What you should do.
Use the article on the 60th Security Forces armory to answer these questions.
(a) For which three groups does Senior Airman Devereaux Lee say the issue and turn-in is conducted?
(b) Whose personally owned weapons does Lee make sure are registered?
(c) Who took the photo of Airman 1st Class Sherese Young?

Text shown.
******************************
60th Security Forces Armory keeps Defenders armed and ready

11/25/2015 – TRAVIS AIR FORCE BASE, Calif.  —
Security forces are the first line of defense when it comes to protecting the base. However, a defender would have trouble defending without their weapons. That’s the mission of the 60th Security Forces Squadron armory.




The armory is responsible for storing, arming and disarming and the accountability of weapons on Travis Air Force Base, Calif.

“I conduct issue and turn-in for security forces, Department of Defense and U.S. Navy personnel,” said Senior Airman Devereaux Lee, 60th SFS armorer. “I issue out aircrew weapons for their missions, pack weapons and ammo for security forces and our Ravens and courtesy store weapons for those that are visiting the base or in temporary living facilities and the fam camp. Also, I make sure personally owned weapons are registered for anyone living on base.”

Airman 1st Class Sherese Young, 60th Security Forces Squadron armorer, poses for a photo Nov. 18 at Travis Air Force Base, California. Armorers are responsible for arming, disarming and weapon accountability for the base. (U.S. Air Force photo by Airman 1st Class Amber Carter)
******************************
Entries shown.
According to PET-OMAD-S (machine-learned potential), MoRe (space group Pm-3m) has a formation energy per atom of 0.09 eV/atom.

According to SevenNet-0 (machine-learned potential), AuMnSb (space group I-4m2, No. 119) (remark: doubtful) has a formation energy per atom of -0.01 eV/atom.

According to DFT-PBE, Be4PdZn (space group F-43m, No. 216) has a formation energy per atom of -0.30 eV/atom.

At the DFT-PBE level, Al2AsSb (space group R3m) (remark: doubtful: it includes the strain energy of another functional's geometry) shows a formation energy per atom of -0.29 eV/atom.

Simulation summary

B3 CaS(211) surface | r2SCAN | surface energy 0.70 J/m²
Sr2NdTaO6 (P21/c) | r2SCAN | volume 14.8 Å³ per atom [experimental value: volume = 14.67 Å³/atom (diffraction)]
CuGa$_3$As$_2$Te$_2$ (C2) | r²SCAN+rVV10 | computed band gap 0.50 eV
Cd4TeSe2S (I-42m) | r²SCAN+rVV10 (remark: with a line 87% as strong at 262 cm⁻¹) | frequency of the strongest infrared line 173 cm⁻¹
La$_2$ReO$_5$ (I4/m) | HSE06 | computed band gap 2.13 eV
Ba2SrMoO6 (P21/c) | r²SCANh | computed least direct gap 3.52 eV | computed band gap with spin-orbit coupling 3.45 eV | density 5.88 g/cm³ | energy above competing phases -16 meV/atom
Mg$_2$Ge$_3$O$_8$(11-20) surface (P6$_3$mc) | r²SCAN+U | ionization potential 7.45 eV
MgCd3Te4 (I-42m), temperature: 300, grain: 20 | r2SCAN | lattice thermal conductivity in its best direction at 300 K by the Boltzmann equation in r2SCAN 4.56 W/(m K) | mean lattice thermal conductivity with one isotope of each element at 300 K by the Boltzmann equation in r2SCAN 4.57 W/(m K) | share of the heat-carrying phonons' scattering that is by four-phonon collisions at 300 K by the Boltzmann equation in r2SCAN 24.5 % | free path beyond which half of the heat is carried at 300 K by the Boltzmann equation in r2SCAN 189.4 nm | lattice thermal conductivity along a at 300 K by the Boltzmann equation in r2SCAN 4.56 W/(m K) | lattice thermal conductivity along b at 300 K by the Boltzmann equation in r2SCAN 4.56 W/(m K)
Ca2InTaO6 (P21/c), (010) surface | r²SCAN+rVV10 | surface energy 1.61 J/m²
In$_3$CrO$_6$ (R-3) | r²SCAN+U | shear modulus 72 GPa | Young's modulus 191 GPa
Sr$_3$Cu$_4$Ge$_4$(011) surface (Immm) | r2SCAN | surface energy 0.97 J/m²
BaGe$_2$O$_5$ (Cmce) | strained cells' levels (r²SCAN, without spin-orbit coupling) | holes' deformation potential 2.4 eV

| compound | symmetry | system | theory | remark | result |
|---|---|---|---|---|---|
| gallium selenide GaSe | - | freestanding sheet, uniaxial strain ε<sub>xx</sub> = -1%, x ∥ shortest lattice vector | r²SCAN | - | energy difference ΔE with respect to the unstrained lattice 0.826 meV/atom; σ<sub>2D</sub> (uniaxial, tensile positive) -0.796 N/m |
| zinc manganese selenide ZnMn<sub>2</sub>Se<sub>4</sub> | Fd-3m | (001) plane strained biaxially by -1% | CHGNet 0.3.0 (machine-learned potential) | - | energy difference ΔE with respect to the unstrained lattice 0.331 meV/atom; average in-plane normal stress (+ tensile, − compressive) -0.372 GPa |
| Si<sub>2</sub>GeO<sub>6</sub> | C222 | ε<sub>biax</sub> = +2% in the (010) plane, all other strains zero | PBE+D3(BJ) | - | energy difference ΔE with respect to the unstrained lattice 9.867 meV/atom; average in-plane normal stress (+ tensile, − compressive) 5.264 GPa |
| ordered In<sub>0.6</sub>Al<sub>0.4</sub>P | R3m | (0001) plane strained biaxially by -1.2% | MACE-MPA-0 (machine-learned potential) | - | energy difference ΔE with respect to the unstrained lattice 3.590 meV/atom; average in-plane normal stress (+ tensile, − compressive) -2.020 GPa |
| K2BaSi4 | Ima2 | +2.4% uniaxial strain along [010], other dimensions held | CHGNet 0.3.0 (machine-learned potential) | doubtful: it relaxed to a cell whose proportions differ from the given one's by over 8% | energy difference ΔE with respect to the unstrained lattice 1.239 meV/atom; uniaxial stress (tension positive) 0.533 GPa |
| ordered Ga<sub>0.5</sub>Al<sub>0.5</sub>N | P3m1 | ε<sub>biax</sub> = +1% in the (0001) plane, all other strains zero | PW91 | doubtful: it includes the strain energy of another functional's geometry | energy difference ΔE with respect to the unstrained lattice -8.993 meV/atom |
| SiGe | I-4m2 | -2.4% biaxial strain in the (001) plane | Tersoff (force field) | - | energy difference ΔE with respect to the unstrained lattice 11.82 meV/atom; average in-plane normal stress (+ tensile, − compressive) -3.767 GPa |
| lithium strontium hafnium germanide Li<sub>2</sub>SrHfGe<sub>2</sub> | P-62m | ε_[11-20] = -3.6%, uniaxial | PET-MAD-S 1.6+D3(BJ) (machine-learned potential) | - | energy difference ΔE with respect to the unstrained lattice 7.278 meV/atom; uniaxial stress (tension positive) -3.280 GPa |
| sodium bismuth oxide NaBiO<sub>2</sub> | C2/c | ε = +1.5% along [001], all other strain components zero | MACE-MPA-0 (machine-learned potential) | - | energy difference ΔE with respect to the unstrained lattice 1.362 meV/atom; uniaxial stress (tension positive) 1.803 GPa |
| Cr<sub>2</sub>HfCN<sub>2</sub> | I4/mmm | under +2.25% shear between [110] and [001] | MACE-MPA-0 (machine-learned potential) | not the ground state | energy difference ΔE with respect to the unstrained lattice 0.131 meV/atom; shear stress component 0.592 GPa |
| Cs2HF | R-3m | +1.2% uniaxial strain along [0001] | LDA | - | energy difference ΔE with respect to the unstrained lattice 0.262 meV/atom; uniaxial stress (tension positive) 0.255 GPa |
| In2Ga3AlP6 | Cm | +1.5% uniaxial strain along [010] | PBEsol | - | energy difference ΔE with respect to the unstrained lattice 1.689 meV/atom; uniaxial stress (tension positive) 1.660 GPa |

Calculated properties

When intermetallic LiAu$_{2}$ (space group P$\bar{3}$m1, trigonal) is calculated with optB88-vdW, the mean atomic volume is 16.5 Å^3/atom. We ran LDA+U on BaSrTi2O6 (space group Pm) (-3% uniaxial strain along [100]) (remark: doubtful) and found that its hole conductivity effective mass (directional harmonic mean) is 1.237 m₀.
| formula | space group | system | functional | remark | ionization potential [eV] | expt. |
|---|---|---|---|---|---|---|
| wurtzite GaN | P63mc | (11-20) surface, 8.0 Å film | WC | - | 5.80 | GaN (P63mc): ionisation energy 7.5 eV (p-type; sum of electron affinity and band gap) |
| Sn3Ge5S4Se4 | Pm | sheet, 2 layers | rev-vdW-DF2 | doubtful | 4.90 | - |
| Sn2SO | - | sheet | r²SCAN+rVV10 | doubtful | 5.38 | - |
| chalcopyrite GaAlP2(110) slab | - | 9.6 Å film | HSE06@PBE | - | 5.98 | - |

Simulation summary

1. amorphous InGaZnO4, O atom (bonded to 4 In; 2.68 Å from the defect) at interstitial H (charge -1; as H on metal; nearest metals Zn at 1.7 Å, In at 1.8 Å, Zn at 2.8 Å, In at 2.8 Å and Ga at 2.9 Å): HSE06 on r2SCAN geometries (remark: such values missed their lab check; a learned potential made the glass; usually not the lowest form at this charge) ¹⁷O quadrupole coupling C_Q (eQV_zz/h) 3.07 MHz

Calculated properties

Compound, Space group, Case, Method, Density of states within about 0.2 eV of the Fermi level [states/eV per atom]
Cu1 Hf1 Ir1, "Cmcm, No. 63", biaxially strained by +1.6% in the (010) plane, WC, 0.586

First-principles data

We ran optB88-vdW//r²SCAN+rVV10 on the reaction O-H* + Hf(OtBu)4 → O-Hf(OtBu)3* + tBuOH (Hf(OtBu)4 = tetrakis(tert-butoxo)hafnium) at a full inhibitor layer of bis(dimethylamino)dimethylsilane (bound by SiMe2(NMe2)2 + H* → SiC4H12N* + C2H7N; 2.1 per nm²) on amorphous SiO₂ with 4.1 OH/nm² (1.45 nm² periodic slab model) (remark: not checked against measurements; crowded by its periodic images; one patch of a glass that a learned potential made; the slab has a lower form) and found that its surface reaction barrier starting from the adsorbed state is 1.60 eV.
We ran RPBE//r²SCAN+rVV10 on the reaction SiHCl* → SiH* + Cl* (decomposition of an adsorbed fragment; the group's Cl moves to a surface Si atom that is two bonds from its site) bridging the two atoms of one dimer (Si and Si) on otherwise clean Si(001)-2×1 (2.36 nm² cell) (remark: r2SCAN+rVV10 missed its lab check on barriers) and found that its Ea is 0.79 eV and its reverse barrier is 0.64 eV.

Simulation summary

TaNb<sub>2</sub>N<sub>3</sub> (P6<sub>3</sub>/mmc)
functional: r2SCAN
net magnetic moment μ: 0.00 μ_B/atom

(001)-oriented MgRuRhIrGeSi surface (Pnma)
functional: r2SCAN
remark: on (001), O next to Mg, H to Ir
r2SCAN E<sub>act</sub> for H<sub>2</sub>O_ads dissociation: 0.67 eV
energy of the H<sub>2</sub>O dissociation transition state with the r2SCAN functional: -0.11 eV

Zr<sub>4</sub>C<sub>3</sub>As (P6<sub>3</sub>/mmc)
functional: r2SCAN
net magnetic moment μ: 0.00 μ_B/atom

Ce<sub>2</sub>Mo<sub>3</sub>O<sub>12</sub> (C2/c)
functional: r2SCAN
V/N: 14.8 Å³ per atom

hexagonal neodymium(III) hydroxide
functional: r2SCAN
shear modulus of elasticity: 25 GPa
Young's modulus (Y): 67 GPa

V2CN (P63/mmc)
functional: r2SCAN
heat of formation: -0.89 eV per atom

scandium chromite (Pnma)
functional: r2SCAN
density ρ: 4.85 g/cm³
energy relative to competing phases: 23 meV/atom
cohesive energy (E<sub>coh</sub>): 6.32 eV per atom

(210)-oriented Na<sub>8</sub>Ca surface (I4/mmm)
functional: r2SCAN
surface energy per unit area: 0.26 J m-2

DFT results

- WIrCo₂ (space group Cmcm, #63), (010) facet, 8.9 Å slab: r2SCAN+rVV10 work function 5.1 eV
- Pt₅Pd (space group P4/mmm, #123), (110) facet, 3.9 Å slab: r2SCAN work function 5.6 eV
- WCo₂Pt (space group I4̄m2, #119), (100) facet, 5.5 Å slab: PBEsol work function 5.0 eV
- ThPt₂ (space group I4/mmm, #139), (001) facet, 14.3 Å slab: SOGGA work function 3.6 eV
- Nb5VW4 (space group P4/mmm), (101) surface, 12.5 Å film: rev-vdW-DF2 work function 4.0 eV
- Mg3Y3AgZn2 (space group P-62m), (10-10) surface, 19.4 Å film: OFR2 work function 3.1 eV
- WSeTe (space group C2/m, #12), 2D form, 4L: rVV10 work function 4.7 eV
- Ca2Cu2Ga (space group C2/c), (010) surface, 5.6 Å film: PBEsol work function 2.9 eV
- Ti₄C₃Bi (space group R3̄m, #166), (112̄0) facet, 7.9 Å slab: r2SCAN+SOC work function 3.7 eV
- Au₃GaSn (space group P2₁/m, #11), (100) facet, 10.9 Å slab: AM05 work function 4.4 eV
- Pt₆NiZn₂ (space group Fmmm, #69), (001) facet, 11.7 Å slab: HSE06 work function 5.3 eV
- MgZrRhIn (space group F4̄3m, #216), (110) facet, 9.3 Å slab: sX-LDA (remark: doubtful) work function 3.9 eV
- LuCrO4 (space group I41/amd), (110) surface, 4.9 Å film: PBEsol work function 5.1 eV
- Mg3PtPd (space group Cmcm), (001) surface, 9.1 Å film: r2SCAN+SOC work function 4.2 eV
- Ti₃CN₂ (space group P4/nmm, #129), (100) facet, 6.0 Å slab: HSE12s work function 3.3 eV
- SrPt₂ZnGe, (100) slab, thickness: approx. 9 Å, indexing: ordered cell: HSE06 work function 3.7 eV
- LaYP₂ (space group R3̄m, #166), (112̄0) facet, 10.2 Å slab: vdW-DF-C09 work function 3.4 eV
- AuAg₃ (space group Cmcm, #63), (001) facet, 7.1 Å slab: TM (remark: doubtful: the k-mesh, or the interpolation on it, may be too coarse) work function 4.8 eV
- V₈Au (space group I4/mmm, #139), (100) facet, 13.3 Å slab: HSE06 (remark: doubtful: a missing or small moment may come from starting with too little spin, or none) work function 3.8 eV
- NbPd7 (space group I4/mmm), (100) surface, 5.9 Å film: r2SCAN work function 4.7 eV
- aluminum diboride, (101̄1) slab, film thickness ~10 Å: PBEsol work function 4.4 eV
- PdAu₂Sn₄ (space group C2/m, #12), (110) facet, 11.7 Å slab: r2SCAN work function 4.4 eV
- CrIr₄, (110) slab, ≈8-Å-thick layer, film plane {210} in the underlying cubic frame, outermost Ir exchanged for Ni: PBEsol work function 4.9 eV
- NbMoS₂Se₂ (space group Cm, #8), 2D form, 2L: rVV10 (remark: doubtful) work function 5.6 eV
- ordered MoSSe₀.₅Te₀.₅, Sb_S (site 1 of 2) in a sheet, site fraction 1/12: r2SCAN (remark: doubtful) work function 5.1 eV
- Tl₂HgSiTe₄ (space group I4̄2m, #121), (001) facet, 17.5 Å slab: r2SCAN work function 5.2 eV
- Ba₂Mg₆In (space group C2/m, #12), (100) facet, 21.2 Å slab: optB88-vdW work function 2.7 eV
- Co₃PtPd₂ (space group C2/m, #12), (100) facet, 21.9 Å slab: r2SCAN+rVV10 work function 4.7 eV
- SrRh2As2 (space group I4/mmm), (100) surface, 8.1 Å film: HSE06 work function 4.0 eV
- hafnium disilicide (space group P6₂22, #180), (112̄0) facet, 10.6 Å slab: PBEsol work function 3.6 eV [lab value: HfSi2 (Cmcm): work function 4.51 eV (298 K)]
- CeCu₂Si₂ (space group I4/mmm, #139), (100) facet, 6.0 Å slab: PBEsol work function 4.0 eV
- dititanium carbide (space group Pnma, #62), (100) facet, 19.8 Å slab: r2SCAN work function 2.6 eV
[one-shot HSE06 on r2SCAN+rVV10 orbitals and geometries] substrate-free Hf0.5Zr0.5O2 film with a thickness of 4 cation layers, cut parallel to the (010) plane of the polar Pca21 crystal, polarization along c, alternating Hf and Zr planes, 2 O per 27 Å² cell on each surface replaced by 2 F each (remark: not checked against measurements; it may have no barrier to the lower form; only metastable): surface energy σ (mean of both faces, relative to the crystal and free HF and H2O at 0 K) = -0.88 J m⁻², total energy referenced to the monoclinic (P21/c) bulk crystal and isolated HF and H2O at T = 0 K = -299.2 meV per cation, reaction energy ΔEr of the pristine film with HF, releasing H2O, per O replaced by 2 F (negative if favourable) = -2.235 eV, IE shift vs. bare film (from bulk Ev, avg. of both faces) = 1.21 eV
[r2SCAN meta-GGA] a-InGaZnO (In:Ga:Zn = 1:3:2) with one O atom replaced by N, charge +1, as N bonded to an O, with O bonded to Ga at 1.94 Å, In at 2.37 Å, and N bonded to Zn at 1.89 Å, Ga at 1.91 Å, Zn at 2.09 Å (remark: a learned potential made the glass): length of the O–N bond = 1.542 angstrom, highest local vibrational mode frequency of the defect (harmonic, frozen host) = 766 cm^-1, Bader charge on that O atom = -0.93 e, Bader charge on that N atom = -0.92 e
[r2SCAN with HSE06 band edges + a polaron self-interaction correction] bixbyite In2O3, point defect Pd_In, 8a site, 6-fold coordinated by O, average neighbour distance 2.18 Å, at the chemical potentials giving the lowest formation energy, μ_Pd = -0.08 eV and μ_In = -2.98 eV referenced to the elements (remark: not checked against measurements): defect formation energy at the valence band maximum (q = 0) = 0.55 eV
[rev-vdW-DF2] Mo(CO) adsorbed on the Si-terminated Mo3Si(110) surface (remark: this method missed its lab check): ΔE_form (ref. Mo(s), CH4(g), H2O(g), H2(g)) = 2.15 eV
[rev-vdW-DF2] tetrakis(dimethylamido)hafnium adsorbed on bare Ti(0001), molecular adsorption, coverage 0.84 nm⁻² (remark: the same calculation in r2SCAN+rVV10 missed its lab check; the program warned about an electronic state; may include a change of the slab's magnetic state; at best metastable, as a reacted form is lower in r2SCAN+rVV10): E_ads (negative for stable adsorption) = -3.37 eV
[DD-RSH-CAM] zinc-blende SiC, point defect N_i (remark: a lower state may be missing; this method missed its lab check): max. stable charge state q = 2 e
[scalar-relativistic Hartree-Fock] hydrogen–lutetium neutral-atom pair in isolation, ΔE = E_pair − ΣE_atom, lowest electronic state identified (remark: not checked against measurements): pair potential V(r) at r = 0.7 Å = 42.07 eV, pair potential V(r) at r = 0.8 Å = 25.90 eV, pair potential V(r) at r = 0.9 Å = 16.30 eV, pair potential V(r) at r = 1 Å = 10.20 eV, pair potential V(r) at r = 1.1 Å = 6.107 eV, pair potential V(r) at r = 1.2 Å = 3.251 eV
[r2SCAN meta-GGA] GaAs (space group F-43m), ordered alloy formed by replacing 1 out of every 8 Ga atoms with Be, neutral Ga7BeAs8 supercell, space group F-43m, uniaxial tension along [111], all other stress components relaxed: transverse strain ε⊥ orthogonal to [1-10] and the load under an applied tensile strain of 13.1% = -1.9 %, transverse strain ε⊥ orthogonal to [1-10] and the load under an applied tensile strain of 13.7% = -1.9 %, transverse strain ε⊥ orthogonal to [1-10] and the load under an applied tensile strain of 15% = -1.9 %, transverse strain ε⊥ orthogonal to [1-10] and the load under an applied tensile strain of 17.5% = -1.9 %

First-principles data

crystal & symmetry & method & remark & result \\
\hline
elpasolite BiCs$_{2}$F$_{6}$Na & - & DFT (r2SCAN) & - & zz component of the Cs electric-field-gradient tensor in its principal axis system 0.00 ×10²¹ V/m²; zz component of the Na electric-field-gradient tensor in its principal axis system 0.00 ×10²¹ V/m²; zz component of the Bi electric-field-gradient tensor in its principal axis system 0.00 ×10²¹ V/m²; zz component of the F electric-field-gradient tensor in its principal axis system 4.56 ×10²¹ V/m²; EFG asymmetry parameter η at the F site 0.00 \\
BaLaZn4 & Imm2 & DFT (r2SCAN) & - & product of resistivity and electron mean free path along the least favourable axis 23.4 ×10⁻¹⁶ Ω m² \\
C$_{16}$H$_{36}$Ag$_{2}$N$_{4}$O$_{5}$ & #5 & r2SCAN+rVV10 & - & ⟨V$_{Bader}$⟩(Ag) 22.8 Å3; ⟨V$_{Bader}$⟩(C) 7.8 Å3; ⟨V$_{Bader}$⟩(O) 17.2 Å3; ⟨V$_{Bader}$⟩(N) 12.9 Å3; ⟨V$_{Bader}$⟩(H) 5.9 Å3 \\
Ba$_{2}$NiTe$_{2}$F$_{2}$ & #115 & DFT (r2SCAN) & - & Te 5p electron count per atom (filled states) 4.8; barycentre of the filled part of the Te 5p band referenced to the Fermi energy -2.43 eV; F 2p electron count per atom (filled states) 5.7; barycentre of the filled part of the F 2p band referenced to the Fermi energy -5.49 eV \\
C$_{28}$H$_{20}$CoN$_{8}$O$_{12}$ & #5 & r2SCAN+rVV10 & - & zz component of the Co electric-field-gradient tensor in its principal axis system 7.23 ×10²¹ V/m²; EFG asymmetry parameter η at the Co site 0.46; absolute value of the nuclear quadrupole coupling constant of cobalt 73.4 MHz; highest Co NQR frequency 15.4 MHz \\
Ag5AuTe3 & C2/c, monoclinic & DFT (r2SCAN) & - & average net Bader charge per Ag atom 0.19 e; average net Bader charge per Au atom -0.20 e; average net Bader charge per Te atom -0.26 e \\
Mg$_{3}$Ni$_{4}$Al & #123 & DFT (r2SCAN) & - & modulus of rigidity (G) 57.7 GPa; elastic modulus (E) 147 GPa; lateral contraction ratio ν 0.28; density 5.26 g/cm^3; K 110 GPa; A^U 1.8 \\
Ni$_{3}$AuP$_{8}$ & #148 & DFT (r2SCAN) & metallic, and in good metals electrons carry most of the heat & ratio of bulk to shear moduli (K/G) 1.46; speed of sound (longitudinal) 6.85 km/s; transverse elastic wave velocity v$_{t}$ 4.10 km/s; Debye sound velocity v$_{D}$ 4.54 km/s; T$_{Debye}$ 556 K; minimum lattice thermal conductivity κ$_{min}$ 1.4 W m⁻¹ K⁻¹ \\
******************************
Answer to this task.
(a) Security forces, Department of Defense and U.S. Navy personnel.
(b) Those of anyone living on base.
(c) Airman 1st Class Amber Carter.